|
I am using gensim for LDA learning and inference. I noticed that for the same text it gives me the non-deterministic topic space representations of text (i.e. the gamma values), even with using inference() method one after another. Is there any LDA implementation which gives deterministic inferences? |
|
To answer your question, while I can't find any implementation of the algorithm in the Sato et al paper Deterministic single-pass algorithm for LDA, it seems to do what you want. With variational algorithms as well, if the initialization is fixed the end result is always the same. However, this is probably not what you want. LDA models, just like clustering models, are inherently unidentifiable: you can swap topic indices and nothing in the model changes. Also, the optimization problem solved by LDA inference is highly nonconvex, and for this reason it pays off to use random initializations and other tricks to try to reach better optima. If you are basing an application on an LDA topic model, keep in mind that any information about the topic vector itself is meaningless and unlikely to be useful or to reflect anything true about your data; it's mainly the aggregate statistics computed from the posterior distribution that can give you reliable information. I didn't understand this part: "it's mainly the aggregate statistics computed from the posterior distribution that can give you reliable information."
(Jun 12 '11 at 07:13)
Xolve
I think that what Alexandre is trying to say is that you have to focus on your posterior distribution, rather than the vectors that you got. Since every time you run LDA, you'll get different topic vectors (Check Definetti's Theorem). So you rather have to worry on the statistical properties of your prior to reach any sensible conlcusion on your data.
(Jun 12 '11 at 08:07)
Leon Palafox
So how I calculate those values?
(Jun 18 '11 at 06:59)
Xolve
|

## Tasks for this exercise
• 1. According to the forum thread on deterministic LDA inference, what happens to the end result of variational algorithms if the initialization is fixed?
• 2. List every date and time stamp that appears in the forum thread on deterministic LDA inference, in order of appearance.

## Record excerpts
Relaxed structures: amorphous Si70B30 oxynitride with 25% N

A learned potential made each cell by melting and quenching, and DFT then relaxed it at 0 K.

A cell of the glass, with its volume free (B11N15O46Si26), relaxed in r2SCAN+rVV10:
98
Lattice="10.9467 0 0 0 10.9467 0 0 0 10.9467" pbc="T T T"
B 7.724 10.403 0.036
O 1.261 7.194 0.215
N 4.567 0.599 0.335
Si 5.391 4.252 0.833
O 6.075 2.749 0.86
Si 0.903 8.571 0.917
Si 5.793 10.476 0.944
O 10.324 3.131 0.989
O 10.814 0.641 1.131
O 1.792 4.724 1.105
O 7.33 0.163 1.168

## Responses for each task
• 1. The end result is always the same.

• 2.
- Jun 12 '11 at 07:13
- Jun 12 '11 at 08:07
- Jun 18 '11 at 06:59